Foundations of Complexity Lesson 3: Universal Turing Machines and Diagonalization

A Universal Turing Machine is a machine so powerful that it can simulate any other Turing machine. Initially it seems amazing that such a machine can exist. But think about the microprocessor that sits on the computer you are now using. Every program that you use, your word processor, the spreadsheet, the browser, the mp3 player all use code that runs on this processor. This processor acts like a universal Turing machine. Another example, is an interpreter for a language like Java. Suppose we had a program written in C++. The Java interpreter can run code that lets it interprets C++ and thus run any C++ program. This works for any other language and thus a Java interpreter is also a universal Turing machine.

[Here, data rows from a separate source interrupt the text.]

Relaxed structures from a DFT study of interstitial H in amorphous In-Sn-Zn oxide (In:Sn:Zn = 3:1:2)

They can include metastable forms and reference structures, such as a clean host or a free molecule. Learned potentials proposed many of the starting structures, and made any amorphous part.

A periodic cell (HIn30O85Sn10Zn20, charge -1), relaxed in HSE06:
146
Lattice="12.2497 0 0 0 12.2497 0 0 0 12.2497" pbc="T T T"
In 2.175 6.29 0.023
O 5.382 8.556 0.222
O 9.366 5.871 0.294
In 11.379 6.452 0.283
O 10.044 11.202 0.358
In 5.291 6.334 0.657
In 7.509 12.229 0.716
O 8.942 1.507 0.829
In 9.553 3.602 0.799
O 5.452 4.122 0.86
O 8.137 8.635 0.941
Sn 10.002 9.324 1.113
O 2.546 11.537 1.075
O 5.556 11.458 1.348
O 4.127 1.555 1.441
O 1.458 2.539 1.441
In 3.482 3.5 1.458
O 0.591 5.505 1.498
O 3.502 5.956 1.62
In 2.123 9.57 1.619
In 10.714 0.761 1.663
Zn 8.504 6.685 1.895
Zn 5.513 9.595 1.859
O 10.705 7.624 1.964
O 11.083 2.852 2.065
O 6.554 6.3 2.308
O 0.049 11.84 2.318
Zn 6.676 4.215 2.426
H 0.698 9.023 2.382
In 1.744 0.751 2.528
O 8.591 4.376 2.487
Sn 0.462 3.891 2.727
O 3.825 9.281 2.783
O 7.434 12.203 2.926
In 5.262 0.568 3.024
O 9.765 10.069 2.986
O 2.581 4.089 3.338
O 5.938 2.603 3.353
In 3.143 6.103 3.638
O 6.438 9.146 3.668
Zn 7.984 10.393 3.76
O 10.29 0.588 3.934
O 3.258 0.995 3.927
Zn 10.831 7.719 3.872
O 0.758 2.261 3.992
O 8.833 6.882 3.962
In 11.436 11.055 4.088
O 11.429 4.421 4.347
O 1.342 6.688 4.255
In 6.691 7.071 4.261
In 9.226 4.777 4.449
Zn 8.399 0.704 4.476
O 4.573 7.237 4.64
O 11.947 9.159 4.617
Sn 4.604 9.345 4.657
O 4.996 11.415 4.718
Zn 1.504 8.466 4.849
In 11.148 2.238 4.929
O 6.81 4.91 4.853
O 0.846 11.916 5.042
In 2.464 2.567 5.217
O 9.121 2.755 5.237
Sn 6.066 3.07 5.236
Zn 2.895 11.804 5.231
O 2.768 9.823 5.312
Zn 0.299 5.666 5.644
O 8.159 11.112 5.612
O 11.046 7.008 5.724
O 6.857 1.262 5.763
O 4.266 3.394 5.885
O 1.786 4.339 6.17
Zn 9.152 7.374 6.251
O 7.184 7.604 6.366
O 9 5.378 6.495
In 6.177 11.555 6.487
O 2.418 0.911 6.72
O 4.99 9.574 6.699
O 11.319 10.809 6.736
O 12.058 1.95 6.826
In 11.731 8.736 6.773
O 1.481 7.979 6.88
Zn 3.541 4.92 7.006
In 6.96 5.57 7.019
Sn 0.58 12.159 6.999
In 8.383 2.177 7.178
O 6.695 3.458 7.156
Zn 3 9.32 7.343
O 9.737 0.691 7.491
In 9.298 10.88 7.514
O 5.013 5.926 7.677
O 9.707 8.684 7.653
Zn 6.424 8.801 7.815
Zn 1.116 3.851 7.923
Zn 10.208 5.159 7.916
O 12.122 5.434 7.948
O 1.984 10.974 8.067
O 5.074 0.317 8.162
O 7.224 10.672 8.172
In 5.5 2.441 8.534
O 9.701 3.294 8.526
Sn 11.085 1.819 8.649
O 3.431 2.607 8.679
O 2.476 5.227 8.711
In 3.042 0.491 8.807
In 1.327 6.95 8.784
O 12.1 8.5 8.936
O 0.03 0.254 8.959
O 7.322 1.481 9.018
O 7.472 5.599 9.04
O 2.69 8.584 9.242
O 0.273 3.066 9.544
Zn 1.174 9.886 9.526
O 10.014 10.49 9.611
In 5.551 6.199 9.67
O 10.213 6.18 9.715
O 5.798 8.401 9.706
Sn 10.276 8.471 9.715
In 6.395 11.815 9.79
Zn 11.754 4.909 10.036
O 5.427 3.881 10.1
Zn 8.579 2.35 10.199
In 3.369 4.075 10.15
O 8.461 7.957 10.244
O 10.064 1.16 10.279
O 4.487 11.002 10.563
Sn 8.495 5.799 10.716
O 2.685 0.925 10.846
In 3.979 8.958 10.82
Sn 10.989 11.732 10.829
O 0.622 6.346 10.889
O 4.008 6.22 11.079
O 0.391 10.626 11.064
O 8.158 3.801 11.359
Sn 7.102 8.746 11.421
O 7.367 10.75 11.354
O 6.207 1.082 11.541
O 6.797 6.533 11.506
In 0.593 2.771 11.742
Zn 6.254 3.062 11.696
O 10.817 8.412 11.705
O 11.232 4.105 11.781
Zn 1.437 12.033 11.799
O 2.36 4.047 11.876
O 12.035 0.868 12.047
In 4.267 0.16 12.154
O 2.508 8.405 12.221

A periodic cell (HIn30O85Sn10Zn20, charge -1), relaxed in r2SCAN:
146
Lattice="12.2497 0 0 0 12.2497 0 0 0 12.2497" pbc="T T T"
In 2.109 6.137 0.132
O 9.585 5.883 0.231
O 5.316 8.543 0.203
In 11.567 6.817 0.318
O 9.828 11.245 0.351
In 5.282 6.315 0.631
In 7.469 12.222 0.671
O 8.865 1.557 0.836
In 9.646 3.611 0.795
O 5.463 4.106 0.782
O 1.189 7.91 0.805
O 8.07 8.63 0.968
Sn 9.893 9.389 1.176
O 5.483 11.41 1.307
O 4.244 1.561 1.421
O 2.481 11.49 1.369
O 1.466 2.427 1.522
In 3.522 3.453 1.543
O 0.473 5.39 1.532
In 10.595 0.747 1.704
O 3.523 5.903 1.656
Zn 5.325 9.572 1.844
Zn 8.597 6.621 1.906
In 1.876 9.516 1.86
O 10.606 7.667 1.998
O 10.983 2.785 2.31
Zn 6.701 4.204 2.336
O 6.553 6.274 2.261
O 12.187 11.783 2.256
O 8.612 4.459 2.417
Sn 0.444 3.815 2.729
In 1.612 0.684 2.791
O 3.686 9.095 2.84
O 7.401 12.185 2.897
In 5.278 0.585 3.013
O 9.728 10.127 3.049
O 5.896 2.688 3.348
O 2.629 4.082 3.408
Zn 11.719 7.592 3.517
O 0.5 9.322 3.508
In 3.102 6.127 3.646
O 6.354 9.131 3.606
Zn 7.905 10.347 3.738
O 10.276 0.531 3.991
O 3.33 1.08 3.964
O 8.735 6.884 3.951
O 0.777 2.291 4.095
In 11.459 10.958 4.088
O 1.251 6.746 4.227
In 6.641 7.048 4.215
O 11.458 4.515 4.388
In 9.243 4.836 4.414
Zn 8.395 0.636 4.468
O 4.524 7.2 4.732
Sn 4.596 9.319 4.695
O 5.013 11.393 4.686
In 11.085 2.27 4.876
O 6.828 4.963 4.877
O 0.948 11.934 4.898
Zn 1.599 8.522 4.95
O 9.086 2.832 5.205
Sn 6.134 3.114 5.242
In 2.55 2.616 5.273
Zn 3.056 11.87 5.287
O 11.151 7.513 5.37
O 2.816 9.902 5.424
O 8.131 11.062 5.575
O 6.898 1.263 5.718
Zn 0.278 5.696 5.66
Zn 9.224 7.536 5.885
O 4.389 3.252 6.173
O 1.941 4.433 6.152
O 7.249 7.701 6.32
O 9.18 5.572 6.441
O 11.399 10.724 6.407
In 6.178 11.566 6.483
O 2.472 0.911 6.738
O 12.09 1.964 6.745
O 5.026 9.574 6.736
O 1.534 8.016 6.888
In 11.787 8.71 6.918
Sn 0.649 12.194 6.894
Zn 3.628 5.058 6.974
In 7.117 5.666 7.011
O 6.825 3.538 7.142
In 8.413 2.165 7.16
O 9.794 0.663 7.371
Zn 3.074 9.346 7.413
In 9.308 10.866 7.426
O 12.173 5.616 7.632
O 5.103 6.021 7.633
O 9.75 8.684 7.617
Zn 6.503 8.816 7.806
Zn 1.122 3.965 7.872
Zn 10.288 5.196 7.919
O 5.092 0.372 8.043
O 1.991 10.953 8.076
O 7.259 10.699 8.168
In 5.427 2.514 8.36
O 9.752 3.32 8.465
Sn 11.134 1.827 8.58
O 2.537 5.22 8.69
O 0.036 0.215 8.841
In 1.342 6.917 8.843
O 3.413 2.462 8.93
In 3.071 0.386 8.96
O 7.315 1.571 8.989
O 7.52 5.649 9.041
O 12.127 8.501 9.02
O 2.681 8.582 9.271
O 0.294 3.135 9.428
O 10.01 10.528 9.525
Zn 1.188 9.934 9.574
O 10.303 6.136 9.705
In 5.557 6.228 9.662
O 5.776 8.467 9.705
Sn 10.248 8.514 9.699
In 6.423 11.943 9.731
O 5.457 3.962 10.005
O 10.038 1.154 10.171
Zn 8.616 2.424 10.16
In 3.397 4.113 10.198
O 8.448 7.958 10.209
Zn 11.669 4.771 10.294
O 4.377 11.283 10.349
Sn 8.552 5.817 10.724
O 0.643 6.226 10.838
In 4.006 9.162 10.772
Sn 10.902 11.736 10.844
O 2.38 0.89 11.068
O 3.94 6.266 11.106
O 0.307 10.612 11.076
O 7.261 10.748 11.302
O 8.184 3.836 11.353
Sn 7.081 8.739 11.428
O 6.167 1.092 11.507
O 6.818 6.547 11.498
Zn 6.266 3.063 11.602
In 0.817 2.48 11.671
O 10.71 8.582 11.701
O 11.318 3.662 11.791
O 2.403 3.971 11.945
H 2.773 9.575 11.994
O 11.909 0.771 12.108
In 4.168 0.17 12.176
Zn 1.271 11.838 12.158

A periodic cell (HIn30O85Sn10Zn20, charge -1), relaxed in HSE06:
146
Lattice="12.2497 0 0 0 12.2497 0 0 0 12.2497" pbc="T T T"
In 2.111 6.138 0.124
O 9.596 5.881 0.233
O 5.321 8.542 0.193
In 11.578 6.832 0.33
O 9.854 11.232 0.355
In 5.288 6.307 0.631
In 7.457 12.233 0.677
O 8.876 1.541 0.836
In 9.649 3.608 0.798
O 5.451 4.103 0.806
O 1.207 7.912 0.812
O 8.074 8.635 0.96
Sn 9.888 9.386 1.177
O 5.474 11.425 1.305
O 4.223 1.559 1.424
O 2.457 11.475 1.356
O 1.461 2.435 1.511
In 3.506 3.45 1.524
O 0.477 5.384 1.52
O 3.522 5.933 1.64
In 10.605 0.753 1.699
Zn 5.317 9.58 1.834
Zn 8.597 6.604 1.911
In 1.876 9.514 1.874
O 10.611 7.679 1.996
O 10.99 2.786 2.297
O 6.549 6.266 2.266
O 12.185 11.814 2.279
Zn 6.696 4.198 2.36
O 8.615 4.444 2.42
Sn 0.441 3.816 2.717
In 1.616 0.695 2.762
O 3.686 9.131 2.842
O 7.388 12.181 2.89
In 5.265 0.586 3.009
O 9.736 10.128 3.044
O 5.913 2.661 3.368
O 2.616 4.098 3.374
Zn 11.706 7.619 3.534
O 0.5 9.336 3.511
In 3.088 6.135 3.619
O 6.352 9.122 3.614
Zn 7.905 10.348 3.739
O 3.312 1.073 3.95
O 10.271 0.539 3.989
O 8.72 6.855 3.955
O 0.777 2.298 4.077
In 11.461 10.976 4.087
O 1.258 6.754 4.235
In 6.632 7.033 4.218
O 11.455 4.51 4.37
In 9.239 4.823 4.419
Zn 8.388 0.632 4.46
O 4.514 7.207 4.695
Sn 4.604 9.325 4.687
O 5.015 11.403 4.688
In 11.091 2.267 4.859
O 6.817 4.944 4.89
O 0.945 11.928 4.912
Zn 1.592 8.53 4.961
O 9.107 2.836 5.219
In 2.539 2.609 5.26
Sn 6.124 3.103 5.253
Zn 3.044 11.867 5.278
O 11.133 7.531 5.38
O 2.833 9.894 5.422
O 8.123 11.063 5.581
O 6.909 1.271 5.73
Zn 0.286 5.681 5.651
Zn 9.211 7.514 5.891
O 4.372 3.267 6.122
O 1.927 4.405 6.155
O 7.237 7.671 6.323
O 9.164 5.556 6.446
O 11.396 10.724 6.408
In 6.18 11.571 6.48
O 2.464 0.921 6.731
O 12.06 1.933 6.726
O 5.037 9.58 6.717
O 1.499 8.046 6.899
In 11.758 8.717 6.927
Sn 0.652 12.196 6.889
Zn 3.629 5.016 6.989
In 7.109 5.648 7.025
In 8.415 2.166 7.158
O 6.809 3.52 7.152
O 9.767 0.656 7.397
Zn 3.068 9.354 7.406
In 9.303 10.87 7.432
O 12.167 5.625 7.628
O 9.738 8.7 7.64
O 5.106 5.988 7.659
Zn 6.503 8.821 7.795
Zn 1.104 3.98 7.88
Zn 10.281 5.193 7.926
O 5.112 0.38 8.047
O 2.012 10.976 8.078
O 7.257 10.708 8.166
In 5.467 2.506 8.413
O 9.757 3.298 8.457
Sn 11.135 1.808 8.568
O 2.52 5.224 8.697
O 0.04 0.212 8.811
In 1.331 6.923 8.84
In 3.092 0.401 8.941
O 3.454 2.468 8.933
O 7.33 1.567 9.01
O 12.109 8.494 9.023
O 7.522 5.662 9.055
O 2.685 8.576 9.264
O 0.277 3.123 9.421
O 10.008 10.536 9.542
Zn 1.186 9.932 9.551
O 10.293 6.114 9.715
In 5.569 6.229 9.674
O 5.785 8.464 9.713
Sn 10.245 8.536 9.716
In 6.435 11.938 9.737
O 5.459 3.963 10.027
O 10.071 1.148 10.174
Zn 8.653 2.428 10.157
In 3.403 4.125 10.19
O 8.463 7.959 10.24
Zn 11.67 4.768 10.313
O 4.399 11.296 10.349
Sn 8.557 5.822 10.736
O 0.643 6.233 10.845
In 4.019 9.179 10.752
Sn 10.902 11.732 10.862
O 0.302 10.62 11.048
O 2.401 0.894 11.051
O 3.954 6.242 11.106
O 7.26 10.748 11.314
O 8.199 3.839 11.355
Sn 7.082 8.739 11.433
O 6.173 1.096 11.519
O 6.824 6.548 11.506
Zn 6.278 3.077 11.62
In 0.812 2.478 11.67
O 10.715 8.584 11.71
O 11.317 3.645 11.797
O 2.404 3.965 11.927
H 2.773 9.589 11.948
O 11.925 0.763 12.107
Zn 1.294 11.834 12.113
In 4.18 0.184 12.167

A periodic cell (HIn30O85Sn10Zn20, charge -1), relaxed in r2SCAN:
146
Lattice="12.2497 0 0 0 12.2497 0 0 0 12.2497" pbc="T T T"
In 2.156 6.278 0.011
In 11.267 6.366 0.23
H 0.125 9.751 0.245
O 5.39 8.618 0.307
O 9.188 5.833 0.358
O 9.985 11.2 0.387
In 5.269 6.391 0.72
In 7.571 12.151 0.709
O 8.94 1.489 0.812
In 9.396 3.609 0.837
O 5.434 4.133 0.893
O 2.546 11.535 0.871
O 8.189 8.679 0.967
Sn 10.151 9.272 1.18
O 0.009 9.471 1.197
O 5.517 11.467 1.341
O 0.574 5.514 1.443
O 3.994 1.537 1.48
In 3.463 3.591 1.479
O 1.463 2.639 1.566
In 2.047 9.645 1.596
In 10.729 0.771 1.7
O 3.465 5.996 1.663
O 11.152 2.908 1.832
Zn 5.454 9.63 1.933
Zn 8.511 6.822 1.982
O 10.571 7.418 1.986
In 1.974 0.778 2.334
O 6.551 6.304 2.347
O 0.197 12.028 2.393
Zn 6.628 4.24 2.475
O 8.519 4.172 2.617
Sn 0.37 3.974 2.802
O 3.673 9.375 2.851
O 7.419 12.1 2.909
In 5.289 0.566 3.027
O 9.829 10.018 3.042
O 5.848 2.595 3.377
O 2.575 4.173 3.392
Zn 11.465 7.019 3.589
In 3.015 6.21 3.677
O 6.353 9.151 3.69
Zn 8.029 10.269 3.735
O 10.245 0.486 3.822
O 3.193 1.013 3.995
O 11.41 5.047 4.026
O 1.253 7.181 4.022
In 11.59 10.906 3.979
O 8.725 6.847 4.051
O 0.584 2.561 4.213
In 6.623 7.042 4.325
Zn 8.43 0.593 4.416
Zn 1.204 9.055 4.449
In 9.288 4.748 4.468
O 4.489 7.262 4.686
Sn 4.521 9.34 4.728
O 5.001 11.423 4.746
O 6.755 4.891 4.912
In 2.447 2.707 5.145
O 0.325 0.075 5.264
In 11.228 1.743 5.256
Sn 6.069 3.038 5.275
Zn 3.07 11.859 5.331
O 9.406 2.801 5.355
O 2.658 9.914 5.423
O 11.204 7.325 5.512
O 8.241 11.027 5.587
O 7.012 1.242 5.703
Zn 0.58 6.091 5.82
O 4.263 3.284 5.997
O 1.929 4.659 6.027
Zn 9.213 7.457 6
O 7.191 7.627 6.399
O 9.078 5.486 6.488
In 6.3 11.483 6.46
O 4.954 9.534 6.743
O 2.434 0.674 6.787
O 11.467 10.58 6.842
O 1.549 7.675 6.903
Zn 3.602 4.934 7.04
In 11.868 8.596 6.975
O 0.032 2.32 7.09
In 7.026 5.595 7.068
In 8.505 2.139 7.178
O 6.779 3.432 7.167
Sn 0.661 11.976 7.182
O 10.033 0.695 7.303
Zn 2.99 9.137 7.367
In 9.403 10.812 7.486
O 9.763 8.571 7.632
Zn 1.047 3.882 7.695
O 5.03 5.962 7.687
Zn 10.201 5.124 7.921
O 12.119 5.464 7.906
Zn 6.418 8.73 7.88
O 5.25 0.223 8.069
O 7.341 10.594 8.154
O 1.988 10.759 8.215
O 3.505 2.283 8.485
In 5.558 2.42 8.536
O 9.746 3.281 8.605
In 3.267 0.173 8.826
Sn 11.229 1.882 8.765
O 2.487 4.928 8.755
In 1.445 6.765 8.9
O 7.411 1.442 8.982
O 0.072 0.224 9.052
O 7.345 5.392 9.116
O 12.149 8.359 9.06
O 2.715 8.444 9.262
O 10.047 10.429 9.593
In 5.372 5.959 9.742
O 10.162 6.123 9.706
O 5.799 8.419 9.742
Sn 10.234 8.369 9.689
Zn 1.21 9.686 9.718
In 6.481 11.765 9.741
O 0.382 3.078 9.785
Zn 11.751 4.879 9.987
In 2.95 3.336 10.116
O 10.022 1.097 10.211
Zn 8.587 2.348 10.231
O 5.121 3.76 10.161
O 8.387 7.889 10.174
O 4.393 11.043 10.412
Sn 8.421 5.758 10.733
O 2.785 1.076 10.802
O 0.608 6.283 10.869
In 4.003 8.847 10.856
Sn 10.931 11.7 10.865
O 0.397 10.639 11.12
O 3.989 6.522 11.162
O 7.349 10.724 11.341
O 8.034 3.748 11.371
Sn 7.111 8.7 11.447
O 6.21 1.063 11.519
O 6.719 6.515 11.509
Zn 1.434 12.202 11.622
Zn 6.152 3.05 11.694
O 11.019 4.228 11.72
O 10.714 8.299 11.662
O 2.338 4.07 11.901
O 12.011 0.895 12.036
In 0.351 2.936 12.036
In 4.31 0.158 12.11
O 2.41 8.45 12.229

A periodic cell (HIn30O85Sn10Zn20, charge -1), relaxed in HSE06:
146
Lattice="12.2497 0 0 0 12.2497 0 0 0 12.2497" pbc="T T T"
In 11.266 6.365 0.234
O 5.403 8.617 0.305
H 0.127 9.783 0.257
O 9.191 5.825 0.371
O 10.023 11.19 0.378
In 5.284 6.393 0.718
In 7.543 12.178 0.714
O 8.941 1.476 0.812
In 9.388 3.605 0.845
O 5.418 4.14 0.913
O 2.542 11.553 0.86
O 8.208 8.683 0.957
Sn 10.166 9.278 1.18
O 0.033 9.495 1.204
In 3.445 3.597 1.437
O 0.58 5.522 1.425
O 5.496 11.485 1.356
O 3.977 1.547 1.477
In 2.074 9.652 1.538
O 1.45 2.659 1.554
O 3.461 6.048 1.619
In 10.726 0.763 1.693
O 11.141 2.896 1.81
Zn 5.436 9.638 1.931
Zn 8.509 6.839 1.983
O 10.577 7.436 1.98
In 1.974 0.796 2.308
O 6.54 6.307 2.359
O 0.2 12.07 2.409
Zn 6.612 4.24 2.504
O 8.503 4.134 2.625
Sn 0.329 3.988 2.758
O 3.646 9.381 2.846
O 7.408 12.115 2.902
In 5.279 0.576 3.03
O 9.832 10.038 3.024
O 2.588 4.235 3.331
O 5.836 2.581 3.408
In 3.015 6.276 3.608
Zn 11.443 7.024 3.598
O 6.34 9.159 3.693
Zn 8.03 10.286 3.729
O 10.257 0.502 3.82
O 3.156 1.039 3.991
O 11.36 5.049 3.955
O 1.254 7.195 4.023
In 11.602 10.926 3.969
O 8.708 6.825 4.053
O 0.578 2.622 4.202
In 6.614 7.041 4.333
Zn 8.436 0.601 4.41
In 9.276 4.729 4.464
Zn 1.2 9.08 4.463
O 4.482 7.287 4.653
Sn 4.518 9.361 4.719
O 4.991 11.445 4.743
O 6.741 4.875 4.927
In 2.479 2.83 5.003
O 0.297 0.079 5.316
In 11.253 1.753 5.251
Sn 6.068 3.027 5.297
Zn 3.065 11.898 5.344
O 9.422 2.792 5.368
O 2.675 9.924 5.425
O 11.203 7.309 5.527
O 8.232 11.032 5.59
O 7.017 1.249 5.714
Zn 0.642 6.15 5.8
O 4.252 3.288 5.96
O 1.934 4.68 6.012
Zn 9.206 7.426 6.011
O 7.181 7.593 6.4
O 9.067 5.46 6.489
In 6.304 11.483 6.457
O 4.973 9.542 6.72
O 2.425 0.591 6.867
O 1.523 7.687 6.915
O 11.463 10.551 6.876
In 11.834 8.572 6.999
O 12.237 2.35 7.09
Zn 3.611 4.889 7.064
In 7.026 5.573 7.079
In 8.51 2.129 7.181
O 6.771 3.41 7.185
Sn 0.664 11.916 7.211
O 10.005 0.677 7.339
Zn 2.98 9.142 7.37
In 9.405 10.811 7.499
Zn 1.018 3.896 7.647
O 5.041 5.927 7.711
O 9.747 8.559 7.654
Zn 10.188 5.114 7.934
O 12.107 5.463 7.944
Zn 6.427 8.735 7.871
O 5.271 0.197 8.081
O 7.352 10.596 8.15
O 1.98 10.714 8.262
O 3.559 2.267 8.488
In 5.591 2.397 8.581
O 9.742 3.261 8.609
O 2.467 4.902 8.744
In 3.287 0.151 8.82
Sn 11.228 1.869 8.758
In 1.44 6.745 8.891
O 0.062 0.216 9.043
O 7.418 1.427 9.006
O 7.359 5.401 9.129
O 12.134 8.332 9.07
O 2.729 8.396 9.26
O 10.053 10.418 9.607
O 10.148 6.116 9.724
Sn 10.233 8.365 9.707
Zn 1.209 9.631 9.747
In 6.487 11.74 9.743
O 0.366 3.054 9.799
In 5.389 5.923 9.753
O 5.831 8.446 9.753
Zn 11.755 4.873 9.993
In 2.943 3.315 10.088
O 10.049 1.095 10.225
Zn 8.612 2.349 10.229
O 5.12 3.749 10.176
O 8.403 7.889 10.217
O 4.41 11.037 10.424
O 2.803 1.059 10.778
Sn 8.425 5.762 10.751
In 4.03 8.829 10.83
O 0.617 6.282 10.865
Sn 10.939 11.694 10.864
O 0.396 10.64 11.116
O 4.015 6.516 11.153
O 8.044 3.748 11.378
O 7.343 10.735 11.363
O 6.199 1.068 11.543
O 6.724 6.514 11.511
Sn 7.119 8.711 11.457
Zn 1.436 12.204 11.591
Zn 6.159 3.062 11.713
O 11.026 4.237 11.738
O 10.73 8.293 11.672
O 2.343 4.058 11.871
O 12.022 0.891 12.037
In 0.335 2.924 12.02
In 4.309 0.162 12.107
In 2.17 6.277 12.219
O 2.428 8.458 12.186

What we have done is to consider programs as data themselves. Fix a programming language. For a machine M let <M> be the binary encoding of the program describing M. Let L_U be the set of pairs (<M>,x) such that machine M accepts input x. L_U is a computably enumerable set as we can create a machine U that simulates M on input x. The machine U is a universal Turing machine.

We now show that there is a language that is not computably enumerable. Let L_D be the set of <M> such that machine M does not accept <M>. Suppose L_D is computably enumerable. There must be some machine N such that N(<M>) accepts if and only if <M> is in L_D. We have two cases

1. N(<N>) accepts: <N> is in L_D so by definition of L_D, N does not accept <N>, a contradiction.
2. N(<N>) does not accept: <N> is not in L_D so by definition of L_D, N accepts <N>, a contradiction.

This kind of argument is called diagonalization. It is the main technique to show that problems cannot be computed.

Step back for a second. We have shown that the language L_D cannot be computed by a computer. Any computer. Ever.